• **Document segment**
The reason I keep coming back to the Kolmogorov axioms is they are the foundational axioms of modern probability theory. The frequentest interpretation and Bayesian approach are either axiomatically equivalent to it or follow from the axioms.

When you apply the Kolmogorov axioms to an event space you assign some probability to each element of the event space. I can't see how that is in any doubt. Now suppose any element has probability zero. Remove it. The event space still obeys the Kolomogorov axioms. But that event now can never occur, be selected, or whatever, because it is no longer in the space. To me the only conclusion, if applying the axioms is to consistent, is that that event never occurs. The similar argument applies to probability 1 - you can remove all the other events leaving only the event with probability 1. It is the only event - it must occur.]

There are subtleties with continuous event spaces that you need things like a Dirac measure to overcome but I think the principles are still the same - you could probably come up with some kind of limit argument to justify it.

If you can't see it - well this sort of thing occurs every now and then - one person can't see what is obvious to another and basically you agree to disagree.

Thanks
Bill

But if the event with probability 0 occurred, then you could not remove it from the space. You only show that the axioms are consistent with the probability 0 event not occurring, but you don't show that it is inconsistent with the event occurring.

For example, in the Bayesian interpretation, the event can occur, it's just that your subjective belief is consistent and wrong.

 

[Jano L.]

I just found there is an idea similar to what Bill is claiming, namely that events with probability close to 0 should be treated as "morally impossible" (Bernoulli), which now seems to be advocated under the name "Cournot principle":

http://www.probabilityandfinance.com/articles/15.pdf

I think it does make sense as a practical rule of a thumb, especially if you consider that people do not really believe that a brick will fall on their head when they go along the street, or that they will ever throw six sixes in one roll.

Yet the small probability of such events (1/46656 for the dice) does not make them impossible event in the true meaning of the word "impossible". In fact, six sixes is as likely as any other physical result, because they are all equally probable.

• **Task to carry out**
List every word or phrase that stands in double quotation marks in the forum thread on probability zero events and the Kolmogorov axioms.

• **Extracted records**
First-principles data

When Co3RuNi4 (P4/mmm) is calculated with MACE-MPA-0 (machine-learned potential), the lowest ω_opt(Γ) (< 0 if imaginary) is 81.99 cm^-1.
Compound & Case & Functional & Remark & Result \\
\hline
bare Cu2O(111) & ordered monolayer of the amine C4H11N (R-NH2 → RNH2*, R = butyl), 4.84 molecules per nm², 3 per cell & r2SCAN+rVV10 on rev-vdW-DF2 geometries & not checked against measurements; a non-stoichiometric surface may be more stable; not every molecule is bonded to the surface; includes a rearrangement of the surface & SAM formation energy per molecule vs the unfunctionalized surface and gas-phase precursor (negative if exothermic) -1.63 eV \\
one Ir atom on free-standing monolayer 1H-MoS2 with a 21.8° tilt boundary of pentagons and heptagons, with S-S bonds & - & HSE06+rVV10 on r2SCAN+rVV10 geometries & the same calculation in r2SCAN+rVV10 missed its lab check; the path didn't fully converge & energy at the penetration transition state, referenced to the free atom -5.90 eV; transition-state energy for passing through the sheet, relative to an adatom on the pristine sheet -2.87 eV \\
the reaction CHCHCHCCH* → CHCHCH* + CHC* on Si-terminated NiSi2(111) & - & harmonic transition-state theory on r2SCAN+rVV10//rev-vdW-DF2 & the same calculation in rev-vdW-DF2 missed its lab check on barriers & base-10 logarithm of the forward reaction rate constant in s⁻¹ at 200 °C 0.2; base-10 logarithm of the forward reaction rate constant in s⁻¹ at 300 °C 2.5; base-10 logarithm of the forward reaction rate constant in s⁻¹ at 400 °C 4.2; lg(k$_{rev}$/s⁻¹) at 300 °C, site-normalised, unit coverages 7.9 \\
wurtzite AlN with Sc on 8.33% of the cation sites & (0001) film at -2% biaxial strain, one quasi-random Al44Sc4N48 cell & r2SCAN+rVV10 & - & ρ 3.400 g/cm3; effective polar optical phonon frequency in the plane normal to c 689 cm^-1; effective polar phonon frequency for E ∥ c 621 cm^-1 \\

Simulation summary

Compound  Symmetry  Case  Functional  Remark  ω_max(Γ) [1/cm]  experiment
VSeCl  C2/m  -  r2SCAN+D3(BJ)  doubtful: it relaxed to a cell whose proportions differ from the given one's by over 8%; without LO-TO splitting  346  -
Al2PtMo  P4/mmm  constrained to the MoCuAl2 lattice  DFT-r2SCAN  doubtful: differences from other cells or methods may come from unequal k-meshes, smearings or other settings; without LO-TO splitting  384  -
cubic TiS2  Fd-3m  -1.5% biaxial strain parallel to (110)  GFN1-xTB (tight binding)  without LO-TO splitting  341  -
W2SiGe  P2/m  -  DFT-HSE06  without LO-TO splitting  379  -
MgPbSeS  I41md  on the lattice of MgCdSeS  DFT-PBEsol  without LO-TO splitting  330  -
β-Co2P2O7  -  -  DFT-r2SCAN  without LO-TO splitting  1152  -
CdCu2SiSTe2Se  Cm  strained +2.4% in shear between [100] and [010]  DFT-r2SCAN  without LO-TO splitting  435  -
AlInPSb  R3m  +2.4% [1-100] uniaxial strain  DFT-r2SCAN  without LO-TO splitting  424  -
In2MgSe4  I422  -  r2SCAN+D3(BJ)  without LO-TO splitting  258  -
Zn7S4Te3  R3m  -  PET-OMat-S (machine-learned potential)  without LO-TO splitting  314  -
Cu3Au-type Pt3Cr  -  +1.5% (001) biaxial strain, out-of-plane dimension fixed  DFT-HSE06  without LO-TO splitting  190  -
NiAs-type AlAs  P6_3/mmc  +1% [0001] uniaxial strain  AM05  without LO-TO splitting  378  unstrained AlAs (zinc blende, F-43m): highest zone-centre phonon 363 cm⁻¹ (Raman)
Ba2CuSe3  Immm  -  HISS  without LO-TO splitting  232  -
AgLaLi2I6  P-3m1  -  PET-MAD-S 1.6 (machine-learned potential)  without LO-TO splitting  312  -
In6ZrSc  P4/mmm  -  PET-MAD-S 1.6 (machine-learned potential)  without LO-TO splitting  178  -
InRh2Sc  Fm-3m  -  DFT (LDA)  without LO-TO splitting  239  -
1T-NbSe2  P-3m1  strained +5.4% in shear between [11-20] and [0001]  BEEF-vdW  without LO-TO splitting  297  -
Sr2AgBr5  C2/c  -  DFT-r2SCAN  without LO-TO splitting  147  -
RhMn2B2  Cmmm  -  DFT-r2SCAN  without LO-TO splitting  788  -
PbCsBr3  R-3c  -  DFT (LDA)  without LO-TO splitting  169  -
In3CuAs2S2  P-4m2  -  DFT-r2SCAN  without LO-TO splitting  296  -
NbRb2SeBr3F2  Fmm2  -  DFT-HSE06  without LO-TO splitting  625  -
AlNiP  P-6m2  on the lattice of MgNiP  DFT-r2SCAN  without LO-TO splitting  399  -
Sc2PbS4  R-3m  -  rev-vdW-DF2  without LO-TO splitting  337  -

1. ZnSiN2 (I-42d): HSE volumetric mass density 4.921 g/cc, mean nearest-neighbour (NN) spacing 1.820 angstrom, cell parameter a 4.448 angstrom, c-axis lattice parameter 8.288 angstrom, mean bond length between the Zn site and its 4 nearest neighbours 2.044 angstrom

DFT results

Calculations on monoclinic InAl3Sc2N6 (space group C2/m, no. 12) with GGA-PBEsol (remark: doubtful) yield an electron band mass of 0.44 mₑ.
Calculations on a sheet of MoSeTe (space group P-3m1) (2 layers) with PBE+D3(BJ) yield an electron band mass of 0.57 mₑ.
Calculations on NaLiAg6I8 (space group F-43m) with GFN1-xTB (tight binding) yield an electron band mass of 0.31 mₑ.
Calculations on a two-dimensional (2D) nanosheet of rhombohedral BN (1 layer) with GGA-PBEsol yield an electron band mass of 0.88 mₑ.
With AM05, we obtain for monoclinic ZnTl2I3Cl (space group P21, no. 4) (remark: doubtful) an electron band mass of 0.47 mₑ.
Calculations on a two-dimensional (2D) nanosheet of tetragonal PbF4 (space group I4/mmm, no. 139) (1 layer) with r2SCAN+rVV10 yield an electron band mass of 0.97 mₑ.
With r²SCAN, we obtain for a two-dimensional (2D) nanosheet of rhombohedral ScSbSe2Te (space group R3m, no. 160) (1 layer) an electron band mass of 0.16 mₑ.
With TPSS, we obtain for orthorhombic ordered Sn0.0625Ge0.0625Si0.875 (space group Amm2, no. 38) (remark: doubtful) an electron band mass of 0.30 mₑ.
Calculations on monoclinic AlGa2In3N6 (space group Cm, no. 8) with GGA-PBEsol yield an electron band mass of 0.11 mₑ.
With GGA-PBEsol, we obtain for monoclinic Ti4PbSrBa2O12 (space group Cm, no. 8) an electron band mass of 0.68 mₑ.
Calculations on a two-dimensional (2D) nanosheet of monoclinic ordered GeS0.5Se0.5 (space group P21/m, no. 11) (2 layers) with rev-vdW-DF2 (remark: doubtful) yield an electron band mass of 1.49 mₑ.
Calculations on orthorhombic SrBaOI2 (space group Ima2, no. 46) with PBE+D3 yield an electron band mass of 0.33 mₑ.
Calculations on orthorhombic GeWO5 (space group Pmma, no. 51) with rVV10 (remark: doubtful: the gap is so narrow that the bands may be inverted) yield an electron band mass of 0.23 mₑ.
With GGA-PBE, we obtain for a two-dimensional (2D) nanosheet of monoclinic Nb2LiNaBr12 (space group Pc, no. 7) (2 layers) (remark: doubtful) an electron band mass of 1.65 mₑ.
With GGA-PBEsol, we obtain for monoclinic SnSi5C6 (space group Pm, no. 6) an electron band mass of 0.29 mₑ.
Calculations on Ga2TeSe (space group Cm) with GLLB-SC yield an electron band mass of 0.22 mₑ.
Calculations on monoclinic MgSiO3 (space group C2/m, no. 12) with PBE+D3(BJ) yield an electron band mass of 0.43 mₑ.
With r2SCAN+D3(BJ), we obtain for a two-dimensional (2D) nanosheet of monoclinic MoSSe (space group Cm, no. 8) (1 layer) an electron band mass of 0.50 mₑ.
With GGA-PBEsol, we obtain for tetragonal ordered K0.4Na0.6Cl (space group I4/mmm, no. 139) an electron band mass of 0.42 mₑ.
Calculations on cubic ordered LiBr0.25Cl0.75 (space group Pm-3m, no. 221) with GGA-PBE yield an electron band mass of 0.44 mₑ.
Calculations on rhombohedral In2MgSe4 (space group R-3m, no. 166) with PBEsol+D3 (remark: doubtful: the gap is so narrow that the bands may be inverted) yield an electron band mass of 0.08 mₑ.
Calculations on monoclinic InGaScY3N6 (space group Cm, no. 8) with TPSS yield an electron band mass of 0.30 mₑ.
With PBE+D3, we obtain for Na3Ba2SrP3 (space group Amm2) (remark: doubtful: the cell isn't fully relaxed) an electron band mass of 0.22 mₑ.
Calculations on triclinic Sn2Hf2SeS7 (space group P1, no. 1) with GGA-PBEsol (remark: doubtful: the gap is so narrow that the bands may be inverted) yield an electron band mass of 0.57 mₑ.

Computed values

DFT (LDA) gives double perovskite Cs2KInF6 a volume of 18.5 Å³ per atom.
Measurements on ZrSi (Cmcm) find a volume of 17.49 Å³/atom (diffraction). DFT-PBE predicts that β-ZrSi (Cmcm) has a volume of 17.7 Å³ per atom.
PBE+D3(BJ) gives InGaN2 (P3m1) an energy of formation of -0.22 eV per atom.
DFT (LDA) predicts that Tl3Mg (P6_3/mmc) (-3% uniaxial strain parallel to [11-20]) has an energy relative to the unstrained cell of 0.907 meV/atom and a uniaxial stress, positive in tension of -0.424 GPa.
DFT-PBEsol gives Li2ZrWO6 (P4/m) an elastic constant C33 of 471.1 GPa and an elastic constant C44 of 54.86 GPa.
DFT-PBEsol predicts that a free-standing 2D crystal of In2SeS (remark: doubtful) has an ionization potential of 6.31 eV.
MACE-MPA-0 (machine-learned potential) gives PrTiO2S (P4/mmm) (remark: not the ground state) a lowest optical phonon at the zone centre (negative if imaginary) of -184.7 cm⁻¹.
PET-MAD-S 1.6 (machine-learned potential) gives CrMoO6 (Cmmm) a volume of 13.7 Å³ per atom.
SevenNet-0 (machine-learned potential) predicts that Ba2ScNbO6 (P4/mmm) has a volume of 14.6 Å³ per atom.
DFT-PBE predicts that Tm3Fe4Ge4 (Immm) has a volume of 16.9 Å³ per atom.
DFT-PBE predicts that YScTa2Ga4As4 (C222) (+2% uniaxial strain parallel to [100]) has a density of states within about 0.4 eV of the Fermi level of 0.435 states/eV per atom.
DFT-PBE gives LaV12B6 (R-3m) an energy of formation of -0.25 eV per atom.
DFT-r2SCAN gives Mg2GeHfO6 (Cc) (remark: doubtful) a hole mass (harmonic mean over directions) of 6.887 m_e.
DFT-PBEsol gives PdNiSi2 (Pmc2_1) (+2% axial strain along [001] at fixed cross-section) a mean distance to the nearest neighbour of 2.337 Å, a shortest distance from Pd to its first shell of neighbours of 2.408 Å and a longest distance from Pd to its first shell of neighbours of 2.837 Å.
RPBE gives scheelite NaReO4 (remark: doubtful) a hole mass (harmonic mean over directions) of 4.599 m_e.
DFT (LDA) gives RuCuGa4 (Pmmm) (biaxially strained by -0.75% in the (001) plane) a density of states within about 0.2 eV of the Fermi level of 0.348 states/eV per atom, an energy relative to the unstrained cell of 1.054 meV/atom and a mean in-plane stress, positive in tension of -1.467 GPa.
Simulation summary

compound, space group, functional, remark, result
rhombohedral KNbO3, R3m, r2SCAN meta-GGA, -, largest harvesting figure 136 GPa
NiTa2O6, P321, r²SCAN+U and HSE06, -, strongest infrared line 298 cm-1; strongest infrared line's intensity 1594 km/mol; total infrared intensity 13253 km/mol; highest polar longitudinal frequency 847 cm-1
doubly ordered perovskite WNiYNaO6, -, r²SCAN+U, -, energy of formation -2.5 eV/atom
TiO5S, "Pnma, no. 62", r2SCAN meta-GGA, has imaginary modes; without LO-TO splitting, top optical phonon 1266 cm-1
First-principles data

At the LDA level, a neutral iodine vacancy defect (next to 1 Zr) in CuZrI6 in C2 (32-atom cell, from the pure elements) (remark: doubtful: it includes the strain energy of another functional's geometry) shows a formation energy E_f of 1.10 eV.
At the MACE-MPA-0+D3(BJ) (machine-learned potential) level, TiSiC2 in P3m1 shows a c44 of 71.28 GPa, a ν (Hill average) of 0.330, a polycrystalline P-wave velocity of 8.666 km s⁻¹, a transverse wave speed cT in a polycrystalline solid of 4.362 km s⁻¹ and a Debye temperature derived from elastic moduli of 648.1 K.
At the PBEsol level, titanium-site tantalum in inverse spinel Co2TiO4 in Imma (1 in 4) (remark: not the ground state) shows a substitution energy E_sub of 0.89 eV.
According to PBEsol, antimony-site arsenic in KSbO3 in Fd-3m (1 in 8) has a calculated largest gap near EF of 1.056 eV and a calculated HOMO-LUMO energy gap ΔEHL of 1.056 eV.
At the r2SCAN level, iridium-site silver (8-fold site) in Ti2FeIr2PdAl2 in P-4m2 (1 in 8) shows a substitution energy E_sub of 2.71 eV.
According to HSEsol, neutral antisite tin on the scandium sublattice (site 1 of 2) in Sc4SnBiN2 in P-6m2 (32-atom cell) has a density of states N(E) averaged over approximately EF ± 0.4 eV of 0.359 states/eV per atom.
At the DD-r²SCANH level, bismuth-site tin (12-fold site) in Ba5Bi2O2 in P4/mmm (1 in 8) shows a total magnetization of the cell of 1 μB and a largest atomic spin magnetic moment of 0.430 μB.
At the HSE06 level, LuOF in R-3m shows an effective mass of electrons of 0.41 m_e.
According to vdW-DF-C09, a neutral silver vacancy defect (site 1 of 3) in MgAg3 in C2/m (32-atom cell) has a density of states N(E) averaged over approximately EF ± 0.4 eV of 0.264 states/eV per atom.
At the MACE-MPA-0 (machine-learned potential) level, Y2Mo2Ge2C in C2/m shows a bulk elastic modulus of 106 GPa.
At the PBEsol+DMFT level, the (0 1 0) facet of FePd5 in Cmmm (17.2 Å film) shows a calculated Eg of 0.00 eV.
At the HSE06 level, K substituting for Ti in B11 TiAg in P4/nmm (1 in 16) shows a density of states N(E) averaged over approximately EF ± 0.4 eV of 0.371 states/eV per atom.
crystal & symmetry & system & theory & remark & result \\
\hline
InGaSe$_2$ & - & atomically thin sheet, parallel bilayer, Se-on-Se stacking & r2SCAN+D3(BJ) & doubtful & ionization energy 6.16 eV \\
PtO2 & - & sheet & HSE06@PBE & - & electron affinity 4.95 eV \\
Sn$_2$GeSiO$_8$ & Cmmm & - & r2SCAN & - & lattice constant a 6.346 Å; lattice constant b 6.480 Å; lattice constant c 6.004 Å; density 6.270 g/cm³; mean distance to the nearest neighbour 1.860 Å; mean distance from Sn to its 6 nearest neighbours 2.041 Å \\
Hf$_2$TiCrN$_4$ & P$\bar{3}$m1 & m/n superlattice, m = 1, n = 1 & PET-OMat-S (machine-learned potential) & - & formation energy -1.21 eV/atom \\
Al$_2$SbAs & P$\bar{4}$m2 & m/n superlattice, m = 1, n = 1 & PET-MAD-S 1.6 (machine-learned potential) & - & bulk modulus 58 GPa \\
AgAuCuIn & Pmm2 & m/n superlattice, m = 1, n = 1 & WC & - & theoretical band gap 0.00 eV \\
CoPtNi$_4$Cu$_2$ & P3m1 & m/n superlattice, m = 1, n = 1 & EAM (force field) & - & volume 11.6 Å³/atom \\
InSe & - & sheet & r2SCAN+D3(BJ) & - & electron affinity 4.24 eV \\
calcium chloride & - & atomically thin sheet, 2L, parallel, top-layer Cl over bottom-layer Ca & HSE06@PBE & - & ionization energy 9.01 eV \\
Fe$_4$MnPtPd$_2$ & Pmmm & m/n superlattice, m = 2, n = 2 & PBE & - & net magnetic moment 1.92 μB/atom \\
RbAu3PI & P3m1 & - & PBE & - & formation energy -0.33 eV/atom \\
Ga$_2$TeSe & - & atomically thin sheet, 2L, parallel, top-layer Se over bottom-layer Te & HSE06@PBE & - & theoretical band gap 1.55 eV \\
Co3N & P6322 & - & PBEsol & - & density of states within about 0.4 eV of the Fermi level 1.246 states/eV per atom; spin polarisation near the Fermi level -43.35 %; largest spin moment on one atom 0.835 μB \\
Cd$_4$S$_2$TeSe & Pm & m/n superlattice, m = 2, n = 2 & PBEsol & - & density 5.371 g/cm³; mean distance to the nearest neighbour 2.576 Å; lattice constant a 7.011 Å; lattice constant b 4.287 Å; lattice constant c 14.82 Å; β of the conventional cell 90.02 ° \\
TaNbCN & P3m1 & 4 + 4 superlattice & PBE & - & volume 11.3 Å³/atom \\
molybdenum diselenide & - & atomically thin sheet, bilayer, 180° twist, Se on top of Mo & PBE+D3(BJ) & - & binding energy of the two layers 0.534 J/m² \\
InGaN2 & Cm & - & PBE & - & mean distance from Ga to its 4 nearest neighbours 2.006 Å \\
Pd$_2$Cu$_2$InSnBi$_2$ & P3m1 & m/n superlattice, m = 1, n = 1 & WC & - & density of states within about 0.4 eV of the Fermi level 0.381 states/eV per atom \\
AgAlSeS & P$\bar{4}$ & m/n superlattice, m = 2, n = 2 & PBEsol & - & density 4.577 g/cm³; mean distance to the nearest neighbour 2.375 Å; lattice constant a 5.764 Å; lattice constant c 10.74 Å; mean distance from S to its 4 nearest neighbours 2.397 Å; mean distance from Se to its 4 nearest neighbours 2.498 Å \\
YScAlInN$_4$ & Pm & m/n superlattice, m = 2, n = 2 & PBE & - & mean electron effective mass 0.40 m_e \\
PdBrCl & Cc & m/n superlattice, m = 1, n = 1 & LDA & doubtful: it includes the strain energy of another functional's geometry & formation energy -0.57 eV/atom \\
In2PAs & P-4m2 & - & r2SCAN & - & lattice constant a 4.247 Å; lattice constant c 6.005 Å; density 5.144 g/cm³; mean distance to the nearest neighbour 2.587 Å; mean distance from As to its 4 nearest neighbours 2.629 Å \\
Sr$_2$ZrTiO$_6$ & P4/mmm & m/n superlattice, m = 1, n = 1 & GW (G0W0@PBE) & - & theoretical band gap 3.51 eV \\
Ga$_4$P$_2$SbAs & Pm & m/n superlattice, m = 2, n = 2 & PBEsol & doubtful: the gap is so narrow that the bands may be inverted & hole mass (harmonic mean over directions) 0.126 m_e \\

* gamma-Sr2GeSe4, -1.5% isotropic strain within the (001) plane: DFT (r2SCAN) static dielectric constant 11.0
* hexagonal LiSrP (P-6m2): DFT (r2SCAN) static dielectric constant 17.8
* 15R-ZnS, +1.2% axial strain in the [11-20] direction: DFT-PBEsol static dielectric constant 8.9; vs expt.: unstrained ZnS (F-43m): static permittivity 8.9 (300 K, oscillator fit to infrared reflectivity)
* HfTiSnO6 (P312): DFT-PBEsol static dielectric constant 34.4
Computed values

Calculations on the AlIrTa (10-10) surface in P-62m (19.3 Å slab) with LDA yield a workfunction of 4.51 eV.
With HSE06, we obtain for the Mg2SiSnSr (100) surface in I4mm (9.2 Å slab) a workfunction of 3.29 eV.
With HSE06, we obtain for the Ag2Pt7 (0001) surface in P-31m (20.7 Å slab) a workfunction of 5.72 eV.
Calculations on the Fe2Ir (001) surface in Cmcm (4.0 Å slab) with PBEsol (remark: not the ground state) yield a workfunction of 5.08 eV.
NiPtSb4 (P2/m); r²SCAN (remark: metallic, and in good metals electrons carry most of the heat); Pugh's ratio B/G: 2.00; P-wave velocity VP: 4.34 km s⁻¹; shear wave velocity: 2.38 km s⁻¹; average sound velocity: 2.65 km s⁻¹; ΘD: 279 K; minimum lattice thermal conductivity: 0.63 W m-1 K-1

Simulation summary

Within DFT-PBEsol, Zr2Fe2Al (space group No. 71) (uniaxially strained by +1.5% along [100]) is found to have an electronic DOS in a window of about ±0.2 eV centered on the Fermi energy of 0.752 states/eV per atom, a total energy per atom referenced to zero strain of 1.358 meV/atom and a σ (uniaxial, tension positive) of 1.826 GPa.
Computed values

When an unsupported (101) nanosheet comprising 5 cationic layers of t-HfO2 (P42/nmc) (planes indexed in a 3.6 × 3.6 × 5.2 Å lattice, strained by -3% along both in-plane axes, bare surfaces) is calculated with r2SCAN+rVV10 (remark: this method missed its lab check), the change from the bulk in the spacing between cation layers 1 and 2 (counted from the surface, mean of both faces) is -8.5 % and the change from the bulk in the spacing between cation layers 2 and 3 (counted from the surface, mean of both faces) is -6.4 %.

When a free-standing (010) film of 2 cation layers cut from antipolar orthorhombic (Pbca) Hf0.5Zr0.5O2 (indexed on a 10.0 × 5.2 × 5.1 Å cell, Hf and Zr in alternate planes, bare) is calculated with r2SCAN+rVV10 (remark: this method missed its lab check; the film left that phase as it relaxed, and what it became depends on the search), the change from the bulk in the spacing between cation layers 1 and 2 (counted from the face with the higher vacuum level) is -11.5 %.

When a free-standing ZrO2 slab (parent phase: non-polar orthorhombic Pbcn, orientation: (111), cation layers: 5) (reference cell for hkl: 5.0 × 5.6 × 5.2 Å, adsorbate loading per face: 4 H2O per 48 Å²) is calculated with r2SCAN+rVV10 (remark: not checked against measurements; the Pbcn crystal isn't quite a minimum), the change from the bulk in the spacing between cation layers 1 and 2 (counted from the surface, mean of both faces) is 0.7 % and the change from the bulk in the spacing between cation layers 2 and 3 (counted from the surface, mean of both faces) is 0.7 %.

When an unsupported slab model of β-Ga2O3(001) built from 6 cation layers of the C2/m crystal (planes indexed in a 12.2 × 3.0 × 5.8 Å lattice, (2×1) surface mesh, loading of 2 NH3/37 Å² on each face) is calculated with r2SCAN+rVV10 (remark: not checked against measurements; sensitive to the arrangement of H), the change from the bulk in the spacing between cation layers 1 and 2 (counted from the face with the higher vacuum level) is 0.0 %, the change from the bulk in the spacing between cation layers 2 and 3 (counted from the face with the higher vacuum level) is 0.0 %, the change from the bulk in the spacing between cation layers 3 and 4 (counted from the face with the higher vacuum level) is -0.1 %, the change from the bulk in the spacing between cation layers 4 and 5 (counted from the face with the higher vacuum level) is 0.0 % and the change from the bulk in the spacing between cation layers 5 and 6 (counted from the face with the higher vacuum level) is 0.0 %.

• **Completed exercise**
The quoted words and phrases are "morally impossible", "Cournot principle" and "impossible".